:: Brief 1 ::
Decide whether each statement below agrees with the forum post on removing duplicate rows. For each, answer yes or no and quote the words from the post that decide it.
(a) The macro treats two rows as duplicates when their cells in the chosen column hold the same string.
(b) The macro goes through the table rows starting from the first row and moving toward the last.
(c) When the cursor is not inside a texttable, the macro shows a message and stops.
:: Brief 2 ::
Using the forum post on removing duplicate rows, answer each question below on its own line, marked (a), (b) and (c) like the questions.
(a) Who posted the macro?
(b) On what date and at what time was it posted?
(c) What name does the macro give the undo context it enters before deleting rows?

Page 1 of 1

Remove duplicate rows in a texttable

Posted: Sat Nov 20, 2021 2:40 am
by JeJe
This macro removes duplicate rows in a texttable when the cursor is placed in the column of a texttable by which the duplicates are to be filtered. Duplicates are assumed to have the same string.

Code: Select all

Sub removeduplicateRows()
	dim vc,founddeletes as boolean,i,t,col,sts,cc as new collection,n,doc
	doc = thiscomponent
	vc = doc.currentcontroller.viewcursor
	if isempty(vc.texttable) then
		msgbox "First click in a texttable in the column you want to use to filter out duplicate rows."
		exit sub
	end if
	t = vc.texttable
	doc.lockcontrollers
	on error goto hr
	col = asc(vc.cell.cellname)-65
	n= t.rows.count -1
	for i =  n to 0 step -1
		st=t.getCellByPosition(col,i).string
		if isincollection(cc,st) = false then
			cc.add "",st
		else
			if not founddeletes then
				doc.undomanager.enterUndoContext("Delete Duplicates")
				founddeletes = true
			end if
			t.rows.removebyindex(i,1)
		end if
	next
hr:
	doc.unlockcontrollers
	if founddeletes then doc.undomanager.leaveUndoContext

End Sub

function isincollection(cc,st) as boolean
	dim a
	on error goto hr
	a =cc.item(st)

:: Dataset extract ::

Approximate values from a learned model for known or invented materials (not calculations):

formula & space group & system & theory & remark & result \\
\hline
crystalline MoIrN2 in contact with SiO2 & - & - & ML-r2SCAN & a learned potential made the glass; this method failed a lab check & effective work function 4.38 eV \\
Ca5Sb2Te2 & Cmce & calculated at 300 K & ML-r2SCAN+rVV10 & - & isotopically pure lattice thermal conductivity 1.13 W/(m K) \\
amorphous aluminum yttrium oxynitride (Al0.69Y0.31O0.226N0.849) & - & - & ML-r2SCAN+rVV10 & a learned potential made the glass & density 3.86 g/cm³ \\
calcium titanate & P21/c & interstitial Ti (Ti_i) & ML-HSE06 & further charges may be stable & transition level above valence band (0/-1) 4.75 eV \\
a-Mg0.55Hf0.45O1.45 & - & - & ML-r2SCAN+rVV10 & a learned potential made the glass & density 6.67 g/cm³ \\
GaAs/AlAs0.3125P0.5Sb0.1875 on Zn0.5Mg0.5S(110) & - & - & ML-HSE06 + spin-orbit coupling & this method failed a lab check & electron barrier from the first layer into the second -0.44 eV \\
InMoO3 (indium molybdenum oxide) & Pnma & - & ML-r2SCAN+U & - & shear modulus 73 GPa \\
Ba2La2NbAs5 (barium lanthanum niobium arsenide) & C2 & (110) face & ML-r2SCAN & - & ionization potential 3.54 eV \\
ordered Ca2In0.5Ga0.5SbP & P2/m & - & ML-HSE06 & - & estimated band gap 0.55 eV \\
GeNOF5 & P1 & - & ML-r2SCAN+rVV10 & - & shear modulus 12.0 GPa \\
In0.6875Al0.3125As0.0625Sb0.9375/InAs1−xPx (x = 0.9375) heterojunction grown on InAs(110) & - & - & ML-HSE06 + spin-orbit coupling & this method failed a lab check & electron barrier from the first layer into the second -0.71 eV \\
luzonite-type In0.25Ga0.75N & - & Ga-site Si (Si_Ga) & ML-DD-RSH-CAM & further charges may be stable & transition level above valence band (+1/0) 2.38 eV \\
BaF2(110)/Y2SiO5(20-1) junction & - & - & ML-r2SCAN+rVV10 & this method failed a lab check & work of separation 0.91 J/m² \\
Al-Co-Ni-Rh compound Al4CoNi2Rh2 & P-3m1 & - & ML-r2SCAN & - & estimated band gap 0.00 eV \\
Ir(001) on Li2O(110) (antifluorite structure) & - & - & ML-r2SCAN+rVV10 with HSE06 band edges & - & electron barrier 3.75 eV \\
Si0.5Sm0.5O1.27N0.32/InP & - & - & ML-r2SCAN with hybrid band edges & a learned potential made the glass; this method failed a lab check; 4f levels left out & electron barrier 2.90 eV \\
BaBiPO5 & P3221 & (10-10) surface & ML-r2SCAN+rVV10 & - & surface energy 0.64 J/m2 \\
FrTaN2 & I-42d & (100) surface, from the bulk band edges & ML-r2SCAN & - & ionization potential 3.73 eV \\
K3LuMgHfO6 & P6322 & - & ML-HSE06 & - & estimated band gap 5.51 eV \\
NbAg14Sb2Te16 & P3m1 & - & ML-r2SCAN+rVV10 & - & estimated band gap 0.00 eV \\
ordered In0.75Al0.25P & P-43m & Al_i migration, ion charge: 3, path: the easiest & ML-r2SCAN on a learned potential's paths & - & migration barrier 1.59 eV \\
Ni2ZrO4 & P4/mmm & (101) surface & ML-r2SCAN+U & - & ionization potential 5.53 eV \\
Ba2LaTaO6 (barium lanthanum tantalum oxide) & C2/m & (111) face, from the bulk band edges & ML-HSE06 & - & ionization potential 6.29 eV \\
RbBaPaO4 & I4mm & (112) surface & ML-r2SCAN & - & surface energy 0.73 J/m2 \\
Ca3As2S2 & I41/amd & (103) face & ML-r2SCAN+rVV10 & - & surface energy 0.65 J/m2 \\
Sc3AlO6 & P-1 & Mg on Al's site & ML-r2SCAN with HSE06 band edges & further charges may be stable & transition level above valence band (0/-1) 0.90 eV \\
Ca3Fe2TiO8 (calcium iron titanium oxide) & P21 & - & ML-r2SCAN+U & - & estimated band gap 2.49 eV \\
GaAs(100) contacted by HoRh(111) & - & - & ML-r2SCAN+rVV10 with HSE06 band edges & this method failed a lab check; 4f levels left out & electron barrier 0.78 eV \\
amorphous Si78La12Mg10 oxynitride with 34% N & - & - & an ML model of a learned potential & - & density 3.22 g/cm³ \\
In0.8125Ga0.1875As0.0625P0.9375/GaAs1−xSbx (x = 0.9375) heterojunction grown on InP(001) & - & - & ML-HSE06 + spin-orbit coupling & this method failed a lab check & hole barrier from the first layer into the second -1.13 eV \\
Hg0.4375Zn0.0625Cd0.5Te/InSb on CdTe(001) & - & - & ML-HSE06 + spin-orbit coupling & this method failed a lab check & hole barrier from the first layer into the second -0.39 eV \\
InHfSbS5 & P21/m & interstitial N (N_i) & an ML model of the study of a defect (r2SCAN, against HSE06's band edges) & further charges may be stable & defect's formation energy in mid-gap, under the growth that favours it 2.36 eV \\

:: Exercise response 1 ::
(a) Yes: "Duplicates are assumed to have the same string."
(b) No: "for i =  n to 0 step -1"
(c) Yes: "First click in a texttable in the column you want to use to filter out duplicate rows." followed by "exit sub"

:: Exercise response 2 ::
(a) JeJe
(b) Sat Nov 20, 2021, at 2:40 am
(c) "Delete Duplicates"